Chrome 50 Released for Windows, OS X, Linux; Retires Legacy Platform Support
Google has released Chrome 50 for Windows, OS X, and Linux. The update brings several improvements, as well as bug and security fixes, apart from new features. An update for Android and Chrome OS is also expected to roll out soon.
As announced back in November, Google has retired support for older operating systems, namely – Windows XP, Windows Vista, OS X 10.6, OS X 10.7, and OS X 10.8.
Chrome 50 for Windows, OS X, and Linux updates the Push API to add push notifications payloads, which is meant to make notification deliveries more efficient by sending notification data simultaneously along with the message. Developers will also be able to customise their notifications with buttons and time stamps, while sites can give users the silent, sound, and vibrating notifications. Webmasters will also be informed when a notification is closed by a user, helping sync notifications across devices while also providing analytics data.
Other new features in Chrome 50 include a declarative preload where site developers can let the browser know which resources are needed to properly display a page with the “link rel=’preload'” attribute, significantly reducing page load time. To showcase this, Google has also published a video contrasting the page load times with and without the implementation. Several other developer facing features were also unveiled.

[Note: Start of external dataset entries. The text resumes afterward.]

Values estimated by a neural network for known or invented materials (not calculations).

LiBiNpS4 (Imma), interstitial H, in the growth that favours it most by ML-r2SCAN+rVV10 with HSE06 band edges (remark: further charges may be stable) => charge-state -1 formation energy (EF at the VB maximum) 3.1 eV
ordered Ba0.5Ca0.5O (I4_1/amd), O self-interstitial (O_i), in the growth regime where the defect forms most readily by ML-r2SCAN with HSE06 band edges (remark: further charges may be stable) => charge-state -1 formation energy (EF at the VB maximum) 3.5 eV
ordered Mg0.5Hg0.25Zn0.25S (I-42m), Mg monovacancy (V_Mg), in the growth regime where the defect forms most readily by ML-r2SCAN+rVV10 with HSE06 band edges (remark: further charges may be stable) => charge-state -1 formation energy (EF at the VB maximum) 3.5 eV
Sb2Se3 (Pnma), C on Sb's site, in the growth that favours it most by ML-r2SCAN+rVV10 with HSE06 band edges (remark: further charges may be stable) => charge-state -1 formation energy (EF at the VB maximum) 3.2 eV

Surrogate-model predictions for real and hypothetical materials.

1. amorphous Ge–Sb–Se (31 at.% Ge, 17 at.% Sb and 52 at.% Se): ML-r2SCAN+rVV10 (remark: a learned potential made the glass) modulus of elasticity in tension 25 GPa
2. Sc5Pt9Si7 (space group P2/m), (111) facet: ML-r2SCAN r²SCAN adsorption energy of O -1.9 eV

Ag2PbSnBr6 [R-3]
functional: ML-DFT-HSE06
estimated band gap: 2.8 eV

Li6SrCeO6 [P-31c]
functional: ML-DFT-HSE06
estimated band gap: 4.4 eV

TlTiSbO5 [Pnma]
functional: ML-DFT-HSE06
estimated band gap: 3.7 eV

AuGa5Te8 [P-42m]
functional: ML-DFT-HSE06
estimated band gap: 0.8 eV

C17H13ClN2O [P-1]
functional: ML-DFT-HSE06
estimated band gap: 3.4 eV

Sr2HoSbO6 [Cm]
functional: ML-DFT-HSE06
remark: 4f levels left out
estimated band gap: 5.4 eV

PbHo2S4 [Pnma]
functional: ML-HSE06+D3
remark: 4f levels left out
estimated band gap: 3.0 eV

NaCoCrF6 [P-31c]
functional: ML-DFT-HSE06
estimated band gap: 5.0 eV

Li3YP2 [P-3m1]
functional: ML-DFT-HSE06
estimated band gap: 0.7 eV

NaY3Te4 [Cmmm]
functional: ML-DFT-HSE06
estimated band gap: 0.0 eV

SrThInP3 [Pnma]
functional: ML-DFT-HSE06
estimated band gap: 1.2 eV

La4TeSeO12 [P21/c]
functional: ML-DFT-HSE06
estimated band gap: 4.6 eV

SrSn2I6 [R-3m]
functional: ML-G0W0 with spin-orbit coupling
estimated band gap: 2.8 eV

KMg4AsP2 [P4/mmm]
functional: ML-DFT-HSE06
estimated band gap: 1.9 eV

Sr2Ta2Ge [C2/c]
functional: ML-DFT-HSE06
estimated band gap: 0.0 eV

Ge10H24Cl2O2 [R3]
functional: ML-DFT-HSE06
estimated band gap: 5.1 eV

Estimates from a network trained on simulations for known or invented materials (not first-principles results)

We ran ML-r²SCAN + SOC on YBe[BO3(OH)](OH) (P2_1, monoclinic) and found that its conduction spin splitting is 0 meV. We ran ML-r²SCAN + SOC on NaSnSbTe3 (P3m1) and found that its conduction spin splitting is 18 meV.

# Neural-network predictions for materials that may not exist (not calculations)

Formula, Symmetry, Functional, Maximum polar LO phonon wavenumber [cm-1]
V₂FeSeO₆, C2/c, ML-r2SCAN+U and HSE06, 903
CsB₄O₆, Pbam, ML-r2SCAN, 1588
Si7As5, P2/m, ML-r2SCAN, 483
SnV(NbO₄)₂, P2₁/m, ML-r2SCAN and HSE06, 850
ZnAlCrO₄, Imma, ML-r2SCAN+U and HSE06, 776
Ba2BiInO5, Cmc21, ML-r2SCAN, 591
BaZnAlF₇, P2₁/c, ML-r2SCAN, 707
FePo4(AsO4)6, P-1, ML-r2SCAN+U and HSE06, 951
LaGeP₃, R3̄, ML-r2SCAN+rVV10 and r2SCAN, 409
C₃H₃MgSnO₆, P2₁3, ML-r2SCAN+U+rVV10 and HSE06, 3004
KSi2BH8, P31m, ML-r2SCAN and r2SCAN+rVV10, 2556
Zn₄MnS₅, P3m1, ML-r2SCAN and HSE06, 366
Ba₂CrH₇, C2/c, ML-r2SCAN, 1570
Nd₄S₃Br₆, C2/c, ML-r2SCAN+rVV10 and r2SCAN, 332
SrScAgSe₂S, Cmcm, ML-r2SCAN, 297
CaAsP₂O₇, P1̄, ML-r2SCAN+U and HSE06, 1282
CrNbO₄, P2₁2₁2, ML-PBEsol+U, 823
RbHgO, I4/mmm, ML-r2SCAN and r2SCAN+rVV10, 543
PbGa₂O₄, Cccm, ML-r2SCAN, 790
PbPdF₄, I4/mcm, ML-r2SCAN, 531
GaPHI, Pnma, ML-r2SCAN and r2SCAN+rVV10, 2439
C₂₀H₁₀O₂, C2/c, ML-r2SCAN+rVV10 and r2SCAN, 3159
Ba5B8Zn4O21, I4/m, ML-r2SCAN and HSE06, 1406
BaInF₅, P2₁, ML-r2SCAN, 536
ZrV₂O₄, Fd3̄m, ML-PBEsol+U, 686
K₅Ti₂F₁₂, P1, ML-r2SCAN+U and HSE06, 643
Ca4Mn3CoTe4O16, C2/c, ML-r2SCAN+U and HSE06, 753
Ca₃MgAl₃Zn₂F₂₁, Pmm2, ML-r2SCAN, 736
Ca₂Sb₂O₇, C2/m, ML-r2SCAN, 872
MgMoN₂, P6₃/mmc, ML-r2SCAN, 750
ZrTi4WO13, C2/m, ML-r2SCAN+rVV10 and r2SCAN, 892
Sr2ZnP2, Cmc21, ML-r2SCAN and r2SCAN+rVV10, 319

* Ac6La4Hg10S5 (space group P21/m): ML-r2SCAN+rVV10 K0 59 GPa
* lithium cobalt titanium oxide (Li4CoTiO6) (space group C2, #5): ML-r2SCAN+U and HSE06 static k value 20.1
Within ML-r²SCAN, Ba2GaO3 (space group P-31m) is found to have a predicted band gap of 2.01 eV.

NiS2O8 (#12); ML-r²SCAN+U; valence-band hole effective mass 6.8 m_e
GaAl2Sb3 (gallium aluminum antimonide) (#9), iron atom occupying a gallium lattice site (Fe_Ga); ML-hybrid DFT (HSE06) (remark: further charges may be stable); (1-/0) level relative to the valence band maximum 0.25 eV
RaAs2O6 (#15), selenium atom occupying an arsenic lattice site (Se_As), at the chemical potential limit most favorable to the defect; ML-r²SCAN with HSE06 band edges (remark: further charges may be stable); ΔHf (EF = E_VBM + Eg/2) 1.10 eV
Co4Sr6Br3O11 (#11); ML-r²SCAN+U and HSE06; ε(0) 16.8
BaSbTe2H (P4/nmm); ML-r²SCAN+rVV10; estimated energy gap 0.33 eV
La-Ni-Zn compound La11Ni4Zn9 (#65), (100) surface plane; ML-DFT (r2SCAN); E_vac − EF 2.92 eV
PbKP3O9 (#2); ML-r²SCANh; ε(0) 9.7
Zn-Pd-Ga-Sn compound Zn2Pd4GaSn (#166); ML-DFT (r2SCAN); estimated energy gap 0.00 eV
a-SiO2–B2O3–P2O5 (79.5 mol% SiO2, 13.3 mol% B2O3, 7.2 mol% P2O5); ML-r²SCAN+rVV10 (remark: a learned potential made the glass); elastic modulus (E) 52.1 GPa
TiGeVO6 (#102); ML-r²SCAN+U; estimated energy gap 1.52 eV
Ga0.75Al0.25N/Al0.875In0.125N heterostructure, strained to In0.375Ga0.625N (0001); ML-HSE06 + spin-orbit coupling (remark: this method failed a lab check); conduction band offset ΔEc (positive if lower in the first layer) 0.44 eV
LiSb2P3O12 (#14); ML-r²SCAN, quasi-harmonic to first order; r²SCAN orientation-averaged coefficient of linear thermal expansion at room temperature 10.1 ppm/°C
Ni3Fe2Mn2BaGe6 (#194); ML-DFT (LDA); bulk modulus B0 137 GPa
C9H16Cl2PO8Pr (P-1); ML-r²SCAN+rVV10; valence-band hole effective mass 9.6 m_e
SrRu6Ge2 (strontium ruthenium germanide) (#123); ML-DFT (r2SCAN); formation energy -0.12 eV/atom
AuBi7As8S24 (#1); ML-DFT (r2SCAN); optical dielectric constant calculated with r2SCAN 10.7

## orthorhombic Fe8Co16NO2 (Imm2)
ML-r2SCAN meta-GGA results
largest local spin moment inside an integration sphere: 3.01 μB

## orthorhombic Hf-Fe-Ru compound Hf4FeRu3 (Pmmm)
ML-r2SCAN meta-GGA results
unscreened plasma energy (minimum over polarisation directions): 3.53 eV

## C24H32I2N8O2Pt (P-1)
ML-r2SCAN+rVV10 results
SOC-corrected formation energy: -0.11 eV atom⁻¹

## rhombohedral SrCa2PdSb6B2 (R-3m)
ML-r2SCAN meta-GGA results
CIELAB lightness L*: 73.6

## tetragonal Hf4Mn6Cr3CuPt2 (P4mm)
ML-r2SCAN meta-GGA results
volume per atom: 15.6 Å^3/atom

## tetragonal radium aluminum oxide Ra12Al14O33 (I-4)
ML-r2SCAN meta-GGA results
electron effective mass for density of states calculations: 0.40 m₀

## trigonal Li-Ba-Bi compound Li7BaBi (P3m1)
ML-r2SCAN meta-GGA results
reflectivity for light of wavelength 650 nm: 52.8 %

## triclinic Cs2Ge5Ir2Se2S8 (P-1)
ML-r2SCAN meta-GGA results
hole DOS effective mass: 2.88 m₀

## cubic Ge3P4 (P-43m), Se-for-P substitution (SeP)
ML-HSE06 hybrid DFT results
remark: further charges may be stable
acceptor level (0/−1) below E_c: 0.01 eV

## tetragonal EuBeAsF (P4/nmm)
ML-r2SCAN meta-GGA results
vibrational free energy at 298 K: 1 meV/atom

## rhombohedral Hf-Pt-Al compound Hf2PtAl3 (R-3m)
ML-r2SCAN meta-GGA results
estimated band gap with SOC: 0.00 eV

## cubic cesium strontium chloride CsSrCl3 (Pm-3m)
ML-r2SCAN+rVV10 shifted to the HSE06 gap results
optical constant n at 589 nm: 1.63

## rhombohedral La-In-Zn-Al compound LaIn4Zn2Al (R-3m)
ML-r2SCAN meta-GGA results
imaginary part of the dielectric function at 633 nm: 29.4

## orthorhombic copper iron oxide Cu2FeO3 (Imm2)
ML-r2SCAN meta-GGA results
mass density: 5.52 g cm⁻³

## orthorhombic Ba-Pd-In compound Ba2Pd2In (Fdd2)
ML-r2SCAN meta-GGA results
reflectivity for light of wavelength 450 nm: 40.6 %

## monoclinic lithium neodymium ruthenium oxide LiNd2RuO6 (P2_1/c)
ML-r2SCAN meta-GGA results
Debye temperature Θ_D based on the mean phonon frequency ⟨ω⟩: 643 K

## Sc2Zn6GaBi3O18 (R3)
ML-r2SCAN+U results
effective mass of electrons along the crystallographic c axis: 0.35 m₀

## monoclinic calcium yttrium palladium silicide CaYPd5Si2 (P2/m)
ML-r2SCAN meta-GGA results
N(E_F): 0.408 per eV per atom

## tetragonal In (101)/hexagonal Y5Si3 (10-10) junction
ML-r2SCAN+rVV10 results
ΔΦ (In relative to Y5Si3): 1.08 eV

## orthorhombic Y-La-Ga compound YLaGa3 (Cmcm)
ML-r2SCAN meta-GGA results
C12: 40 GPa

## NaPd6Ag (P63/mmc)
ML-r2SCAN meta-GGA results
remark: probably metallic, and in good metals electrons carry most of the heat
minimal lattice thermal conductivity (k_min): 0.728 W/(m·K)

## trigonal nickel rhodium yttrium oxide NiRhYO6 (P-31c)
ML-r2SCAN+U shifted to the HSE06 gap results
direct absorption coefficient at 589 nm: 30.7 per μm

## rhombohedral Li3SiCl6 (R-3c)
ML-r2SCAN+U+rVV10 shifted to the HSE06 gap results
RI (long-wavelength limit): 1.78

## cubic zinc silicide ZnSi (P2_13)
ML-r2SCAN meta-GGA results
reflectance R (hν < E_g): 0.419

Approximate values from a learned model for known or invented materials.

According to ML-DFT-r2SCAN, MoTaCuMg3 (R3m) has an enthalpy of formation of 0.1 eV/atom.

At the ML-DFT-r2SCAN level, a (401)-oriented surface of Mg3Zr4Sr7 (C2/m) shows a workfunction of 2.8 eV.

According to ML-DFT-r2SCAN, Hf5Rh4Ru (P4/mmm) has a predicted E_g of 0.0 eV.

At the ML model of the study of adsorption in HSE06+D4 (starting from r2SCAN's structures) level, a (010)-oriented surface of FeB (Cmcm) shows a H* adsorption energy ΔE_ads (hybrid DFT, HSE06+D4) of -0.2 eV.

According to ML-DFT-r2SCAN, La3Ga2Si3NiAs3O22 (P-1) has a modulus of rigidity (G) of 65 GPa.

At the ML-DFT-r2SCAN level, an amorphous SiO2–HfO2 dielectric stack whose Mg–Ho–O interlayer contains 10.9×10¹⁴ cations per square centimetre (50% Mg and 50% Ho) (remark: a learned potential made the glass; this method failed a lab check; the HfO2 is largely crystalline) shows a gate threshold voltage shift of -0.34 V.

According to ML-r2SCAN+rVV10, a (100)-oriented surface of NaAu2P2 (C2/m) has a workfunction of 3.2 eV.

At the ML-r2SCAN with HSE06 band edges level, an oxygen monovacancy in Fe2MoO6 (P42/mnm) (in the growth regime where the defect forms most readily) (remark: further charges may be stable) shows an energy of defect formation with the Fermi level at the gap centre of -0.7 eV.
At the ML-hybrid DFT (HSE06) level, amorphous Mg41As33Sr26 oxide (remark: a learned potential made the glass) shows an estimated band gap including tail states of 4.7 eV.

# Estimates from a network trained on simulations for possibly hypothetical materials (not simulated directly)

crystal	space group	system	theory	remark	midgap formation energy [eV]
AlP	F-43m, no. 216	Si dopant on an Al site, in the growth that favours it most	ML-r2SCAN with HSE06 band edges	further charges may be stable	-0.1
Predictions of a model fitted to DFT (not first-principles results)

Within ML-r²SCAN+rVV10, Si-Al-B-Zn-O glass (cation ratio Si:Al:B:Zn = 59:22:12:7) (remark: a learned potential made the glass) is found to have an average number of nearest neighbors per cation of 3.91.
Within ML-r2SCAN meta-GGA, calcium nickel germanide (CaNiGe) in P6_3/mmc is found to have a reflectivity (450 nm) of 50.6 %.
According to ML-PBEsol + SOC, intermetallic PaMg2 [P63/mmc, hexagonal] has a room-temperature resistivity of 111 micro-ohm cm.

Ti2Tl2O5 (P-43n) | ML-r2SCAN | hole mass: 2.07 m_e
MnZnTeO6 (C2/c) | ML-r2SCAN+U | hole mass: 4.1 m_e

Ga2HfNi9 (space group I4_1/amd, tetragonal); ML-DFT-r2SCAN; density of states at the Fermi level 0.61 per eV per atom
LiGdNiF6 (space group P-31c, trigonal); ML-r2SCAN + spin-orbit coupling; energy separation of the spin-split conduction bands 0 meV
AgScPo2 (space group P-3m1, trigonal); ML-r2SCAN+rVV10; predicted electronic band gap Eg with SOC included 0.0 eV
Ba3CoAs2O9 (space group P-3m1), neutral O vacancy; ML-DFT-r2SCAN; change in total cell magnetization due to one vacancy 0.01 μB
Sr4TeSeS2 (space group C2/c, monoclinic); ML-DFT-r2SCAN; ∂Eg/∂p -52 meV/GPa
CaHgZn2O4 (space group I-42m, tetragonal); ML-r2SCAN and HSE06; stiffness coefficient c11 135 GPa
MnNi2ZnN (space group P4/mmm, tetragonal); ML-DFT-r2SCAN; ratio of absorption cross-section to particle volume for a small sphere suspended in water at wavelengths of 400 to 700 nm 17 μm²/μm³
CsLa2OsO6 (space group P2_1/c, monoclinic); ML-r2SCAN and HSE06; frequency of the strongest IR mode 413 1/cm
Sn6Ni2As (space group P-62m, hexagonal); ML-DFT-r2SCAN; −Re(ε)/Im(ε) at a wavelength of 633 nm 0.5
Tm2Fe2CP2 (space group C2/m, monoclinic); ML-DFT-r2SCAN (remark: 4f moments left out); maximum spin moment within an atomic sphere 1.3 μB
CaAl2O2S2 (space group Cccm, orthorhombic); ML-r2SCAN shifted to the HSE06 gap; refractive index at 589 nm 2.0
Ca2Mg4Ge3Si (space group P-4m2, tetragonal); ML-DFT-r2SCAN; absorptance averaged over the solar spectrum in the opaque limit 49 %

# Predictions of a model fitted to DFT for possibly hypothetical materials (not first-principles results)

## SrK2I2Cl2 (I4/mmm, no. 139)
ML-r2SCAN shifted to the HSE06 gap with spin–orbit coupling results
birefringence at long wavelengths: 0.031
ML-HSE06 gives the yttrium vacancy in Y2O3 in Ia-3 (remark: further charges may be stable) a (0/1+) defect level above the top of the valence band of 1.14 eV.
ML-HSE06 gives Pr on Cd's site in CdInPSe in R3m (remark: further charges may be stable; 4f levels left out) a (0/1+) defect level above the top of the valence band of 1.37 eV.
ML-r2SCAN with HSE06 band edges gives a tungsten-on-tantalum substitution in TaLaSr2O6 in P21/c (remark: further charges may be stable) a (0/1+) defect level above the top of the valence band of 3.99 eV.
ML-DD-RSH-CAM predicts that Br on Se's site in Al4C2SeS in I-4 (remark: further charges may be stable) has a (0/1+) defect level above the top of the valence band of 2.52 eV.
Surrogate-model predictions for real and hypothetical materials (not calculations)

[ML-r2SCAN meta-GGA] ordered Zr0.5Ti0.5Mo7 (space group Cmmm): ħω_p = 6.60 eV
[ML-r2SCAN meta-GGA] Y2NiZn3 (space group Pmm2): ħω_p = 4.61 eV
[ML-r2SCAN meta-GGA] Mg4RhPt2Li (space group R-3m): ħω_p = 5.54 eV
[ML-r2SCAN, from the Fermi surface] NbRe3C2 (space group P-6m2): average plasma frequency = 3.97 eV
[ML-r2SCAN meta-GGA] Y3Ni6Au5 (space group Immm): ħω_p = 3.10 eV
[ML-r2SCAN meta-GGA] NbCuInAl (space group Pmmm): ħω_p = 4.55 eV
[ML-r2SCAN+rVV10] PtSb7Te16F48 (space group P1): ħω_p = 0.81 eV
[ML-r2SCAN meta-GGA] RhPdSn2 (space group I4/m): ħω_p = 4.42 eV
[ML-r2SCAN meta-GGA] Sc4CoNi2Zn (space group R-3m): ħω_p = 3.78 eV
[ML-r2SCAN meta-GGA] VFeIrGa (space group I-4m2): ħω_p = 3.76 eV
[ML-r2SCAN meta-GGA] Sc2CuAl (space group P4/mmm): ħω_p = 3.98 eV
[ML-r2SCAN meta-GGA] Ac3Zr14Re12N38 (space group C2221): ħω_p = 1.17 eV
[ML-r2SCAN meta-GGA] La5Pd2Au (space group I4/mcm): ħω_p = 2.25 eV
[ML-r2SCAN meta-GGA] Al5VSnRh3 (space group P4/mmm): ħω_p = 3.34 eV
[ML-r2SCAN meta-GGA] Hf2MoAl3 (space group P63/mmc): ħω_p = 3.04 eV
[ML-r2SCAN meta-GGA] Ca5Pd4Zn (space group P4/mmm): ħω_p = 4.46 eV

Neural-network predictions (not first-principles results).

formula, space group, case, theory, result
orthorhombic Ni2Sb (100) surface, Pmmm, -, ML-RPBE, adsorption energy of H by RPBE -0.24 eV
tetragonal TaNi4Be (001) surface, P4/nmm, -, an ML model of the study of adsorption in HSE06 (starting from r2SCAN's structures), adsorption energy of OH by HSE06 -0.85 eV
rhombohedral S8Te3 (01-111) surface, R-3m, -, ML-RPBE, adsorption energy of H by RPBE 0.20 eV
orthorhombic Hf5Ge2As2 (100) surface, Cmce, -, "ML-BEEF-vdW, on RPBE's structures", adsorption energy of H by BEEF-vdW -0.72 eV
monoclinic Hf2W2C3 (100) surface, C2/m, -, ML-r2SCAN, adsorption energy of S by r2SCAN -3.26 eV
Au3Sb2, Ibam, (101) surface, ML-r2SCAN, adsorption energy of H by r2SCAN 0.13 eV
rhombohedral Bi2CdO4 (0001) surface, R-3m, -, an ML model of the study of adsorption in HSE06+D4 (starting from r2SCAN's structures), adsorption energy of F by HSE06+D4 1.52 eV
YGa2Si2, P-3m1, (01-11) surface, an ML model of the study of adsorption in HSE06+D4 (starting from r2SCAN's structures), adsorption energy of N by HSE06+D4 -0.39 eV
Li3MoO4, P-1, (104) surface, ML-r2SCAN, adsorption energy of CO by r2SCAN -0.48 eV
orthorhombic Nb3Sb2O12 (100) surface, Pbcn, -, ML-RPBE, adsorption energy of H by RPBE -0.68 eV
monoclinic KCr5S8 (201) surface, C2/m, -, an ML model of the study of adsorption in HSE06 (starting from r2SCAN+rVV10's structures), adsorption energy of O by HSE06 0.91 eV
tetragonal Sc2CrS4 (118) surface, I41/amd, -, an ML model of the study of adsorption in HSE06+D4 (starting from r2SCAN's structures), adsorption energy of H by HSE06+D4 0.13 eV
hexagonal ScZn2As (10-12) surface, P63/mmc, -, an ML model of the study of adsorption in HSE06 (starting from r2SCAN's structures), adsorption energy of H by HSE06 -0.51 eV
tetragonal NbRh4Sb (114) surface, I4/mmm, -, an ML model of the study of adsorption in HSE06 (starting from r2SCAN's structures), adsorption energy of H by HSE06 -0.88 eV
cubic ScNi4Ge (110) surface, F-43m, -, ML-RPBE, adsorption energy of N by RPBE -0.55 eV
triclinic Ba5NbV4Zn5Ga4 (10-2) surface, P1, -, ML-RPBE, adsorption energy of H by RPBE -0.60 eV
orthorhombic WRe (170) surface, Cmmm, -, ML-r2SCAN, adsorption energy of NH3 by r2SCAN -1.20 eV
Yb3TiZn11FeW6, R-3, (11-20) surface, ML-RPBE, adsorption energy of C by RPBE 1.86 eV
tetragonal Fe2Pd (001) surface, I4/mmm, -, "ML-BEEF-vdW, on RPBE's structures", adsorption energy of O by BEEF-vdW 0.07 eV
hexagonal V5Ge3C (10-12) surface, P63/mcm, -, an ML model of the study of adsorption in HSE06 (starting from r2SCAN's structures), adsorption energy of H2O by HSE06 -0.88 eV
hexagonal Sc2Cu3Si (10-12) surface, P63/mmc, -, ML-RPBE, adsorption energy of H by RPBE -0.62 eV
cubic Al6In2Fe4Cu3Pt (331) surface, Fm-3m, -, ML-r2SCAN, adsorption energy of OH by r2SCAN -1.23 eV
Ru5Pt, P-62m, (20-21) surface, an ML model of the study of adsorption in HSE06+D4 (starting from r2SCAN's structures), adsorption energy of OH by HSE06+D4 -0.76 eV
cubic AgScS2 (100) surface, Fd-3m, -, an ML model of the study of adsorption in HSE06 (starting from r2SCAN+rVV10's structures), adsorption energy of S by HSE06 0.54 eV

CaSe2 (space group C2/c, No. 15) by ML-r²SCAN+rVV10 => electron effective mass m* 0.231 m_e
VPrBr6 (space group P-31m, No. 162) by ML-r²SCAN+U+rVV10 => electron effective mass m* 7.7 m_e
InLi9Na6Rb14O16 (space group P1, No. 1) by ML-r²SCAN => electron effective mass m* 0.46 m_e
Cs2RbPaO4 (space group Pmm2) by ML-r²SCAN => electron effective mass m* 1.52 m_e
Within ML-r2SCAN meta-GGA, tetragonal Ta2IrCr (P4/mmm) is found to have a plasma frequency of 5.12 eV. tetragonal BaZrN2 (P4/nmm) was studied in ML-r2SCAN meta-GGA, where its electronic permittivity by r2SCAN equals 6.81. trigonal ThPo2 (P-3m1) was studied in ML-r²SCAN+D4, where its shear modulus equals 10.0 GPa. glassy 40.4ZrO2–36.1HfO2–9.3Y2O3–14.2TiO2 (mol%) was studied in ML-r²SCAN+rVV10 (remark: a learned potential made the glass), where its Young's modulus equals 136 GPa. Within ML-r2SCAN meta-GGA, a hexagonal Zn2BaFe3(0001) slab (P63/mmc) is found to have an adsorption energy of H by r2SCAN of -0.56 eV. Within ML-r2SCAN meta-GGA, tetragonal BaHf6Al10Ir3Pt2 (I-4) is found to have an estimated band gap of 0.00 eV. Within ML-r²SCAN+rVV10, a rhombohedral Bi6GeTe10(0001) slab (R-3m) is found to have an ionization potential of 5.42 eV. Within ML-r2SCAN meta-GGA, a tetragonal RhGa2(110) slab (I4/mcm) is found to have a work function of 4.39 eV.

In the meanwhile, Chrome 50 for Android will get a pause and cancel button for downloads. The company also mentioned that Chrome 50 came with 20 security fixes, and highlighted the most important contributions by external researchers. These are, universal XSS in extension bindings; out-of-bounds write in V8; out-of-bounds read in Pdfium JPEG2000 decoding; uninitialized memory read in media; use-after-free related to extensions; Android downloaded file path restriction bypass; address bar spoofing, and a potential leak of sensitive information to malicious extension.